SELECTED EXCERPT Start Marker

Kale & Sweet Potato Soup | Serious Crust by Annie Fassler

Kale & Sweet Potato Soup | Serious Crust by Annie Fassler
Kale & Sweet Potato Soup | Serious Crust by Annie Fassler

We’ve turned on the heat. On the afternoons when the cold is seeping into my bones I nudge the thermostat up a couple of degrees. We’ve had four fires in our fireplace. Jonah even acquired one third of a cord of wood (which is a lot). I am drinking tea most mornings. The leaves are fiery red, more neon than I remember them being in years past. I think I’m so excited about all of this because I missed fall last year. I’ve always loved fall for many of the usual reasons: sweaters, tea, cozy gatherings with family and friends. But this year it all seems bigger. Last year we went pretty much straight from summer in Portland to more summer in Thailand, and then straight into winter in Germany. I missed my favorite season and some of my favorite ingredients.

SELECTED EXCERPT End Marker

TASK INSTRUCTIONS — According to the passage on kale and sweet potato soup, how much wood did Jonah acquire?

INFORMATION SHOWN Start Marker

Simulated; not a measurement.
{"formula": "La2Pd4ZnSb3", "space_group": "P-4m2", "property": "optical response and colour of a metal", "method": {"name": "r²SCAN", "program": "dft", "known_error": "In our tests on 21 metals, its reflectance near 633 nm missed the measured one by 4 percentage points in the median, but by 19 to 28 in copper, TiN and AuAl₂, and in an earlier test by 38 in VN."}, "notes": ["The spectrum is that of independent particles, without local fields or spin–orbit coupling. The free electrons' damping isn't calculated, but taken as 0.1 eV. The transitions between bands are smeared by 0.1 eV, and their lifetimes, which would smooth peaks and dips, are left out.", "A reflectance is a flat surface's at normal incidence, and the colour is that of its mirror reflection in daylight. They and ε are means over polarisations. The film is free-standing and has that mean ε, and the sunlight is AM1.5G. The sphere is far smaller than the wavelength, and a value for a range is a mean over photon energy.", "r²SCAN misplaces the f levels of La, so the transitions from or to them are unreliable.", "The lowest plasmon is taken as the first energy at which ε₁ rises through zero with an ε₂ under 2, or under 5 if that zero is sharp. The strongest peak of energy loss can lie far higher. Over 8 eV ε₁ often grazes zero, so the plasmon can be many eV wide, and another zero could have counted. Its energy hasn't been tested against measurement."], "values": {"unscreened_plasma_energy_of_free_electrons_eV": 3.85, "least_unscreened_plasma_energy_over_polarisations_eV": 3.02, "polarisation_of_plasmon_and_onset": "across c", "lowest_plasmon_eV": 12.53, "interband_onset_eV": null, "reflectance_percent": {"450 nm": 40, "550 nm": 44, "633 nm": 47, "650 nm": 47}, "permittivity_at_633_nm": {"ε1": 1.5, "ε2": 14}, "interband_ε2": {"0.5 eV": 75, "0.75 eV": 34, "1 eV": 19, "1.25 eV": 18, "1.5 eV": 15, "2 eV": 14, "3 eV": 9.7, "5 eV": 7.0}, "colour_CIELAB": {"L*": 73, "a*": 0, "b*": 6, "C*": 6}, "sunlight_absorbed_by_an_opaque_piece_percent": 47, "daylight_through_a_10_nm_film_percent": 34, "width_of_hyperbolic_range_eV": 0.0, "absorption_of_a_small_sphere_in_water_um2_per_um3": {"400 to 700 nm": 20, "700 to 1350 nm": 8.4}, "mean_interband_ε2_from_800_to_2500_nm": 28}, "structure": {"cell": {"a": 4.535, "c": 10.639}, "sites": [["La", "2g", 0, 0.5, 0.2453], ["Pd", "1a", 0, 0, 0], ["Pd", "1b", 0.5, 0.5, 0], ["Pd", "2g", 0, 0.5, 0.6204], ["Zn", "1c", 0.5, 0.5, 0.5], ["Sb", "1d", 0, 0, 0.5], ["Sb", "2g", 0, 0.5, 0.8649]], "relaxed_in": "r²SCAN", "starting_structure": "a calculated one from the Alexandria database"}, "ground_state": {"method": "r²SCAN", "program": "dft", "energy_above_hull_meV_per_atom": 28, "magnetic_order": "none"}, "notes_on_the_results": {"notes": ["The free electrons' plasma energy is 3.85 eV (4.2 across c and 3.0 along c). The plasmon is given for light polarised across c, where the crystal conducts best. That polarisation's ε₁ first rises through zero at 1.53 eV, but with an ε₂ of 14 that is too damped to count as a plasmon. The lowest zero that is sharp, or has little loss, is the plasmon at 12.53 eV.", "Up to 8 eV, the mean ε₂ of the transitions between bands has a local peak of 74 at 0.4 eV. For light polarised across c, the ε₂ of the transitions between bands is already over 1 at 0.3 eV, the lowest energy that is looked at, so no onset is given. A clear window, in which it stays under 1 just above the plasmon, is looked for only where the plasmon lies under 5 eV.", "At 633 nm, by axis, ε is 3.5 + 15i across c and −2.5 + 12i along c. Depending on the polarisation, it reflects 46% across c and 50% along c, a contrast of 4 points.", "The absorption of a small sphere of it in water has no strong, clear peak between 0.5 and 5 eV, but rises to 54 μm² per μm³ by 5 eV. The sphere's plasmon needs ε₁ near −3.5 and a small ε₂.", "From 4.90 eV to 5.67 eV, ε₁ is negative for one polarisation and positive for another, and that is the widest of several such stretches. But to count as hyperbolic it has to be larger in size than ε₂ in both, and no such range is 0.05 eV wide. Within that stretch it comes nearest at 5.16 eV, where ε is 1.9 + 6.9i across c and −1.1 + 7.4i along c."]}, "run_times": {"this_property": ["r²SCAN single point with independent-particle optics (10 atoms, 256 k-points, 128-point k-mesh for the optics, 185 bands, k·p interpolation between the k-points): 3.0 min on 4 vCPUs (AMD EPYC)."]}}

INFORMATION SHOWN End Marker

ANSWER SECTION — One third of a cord.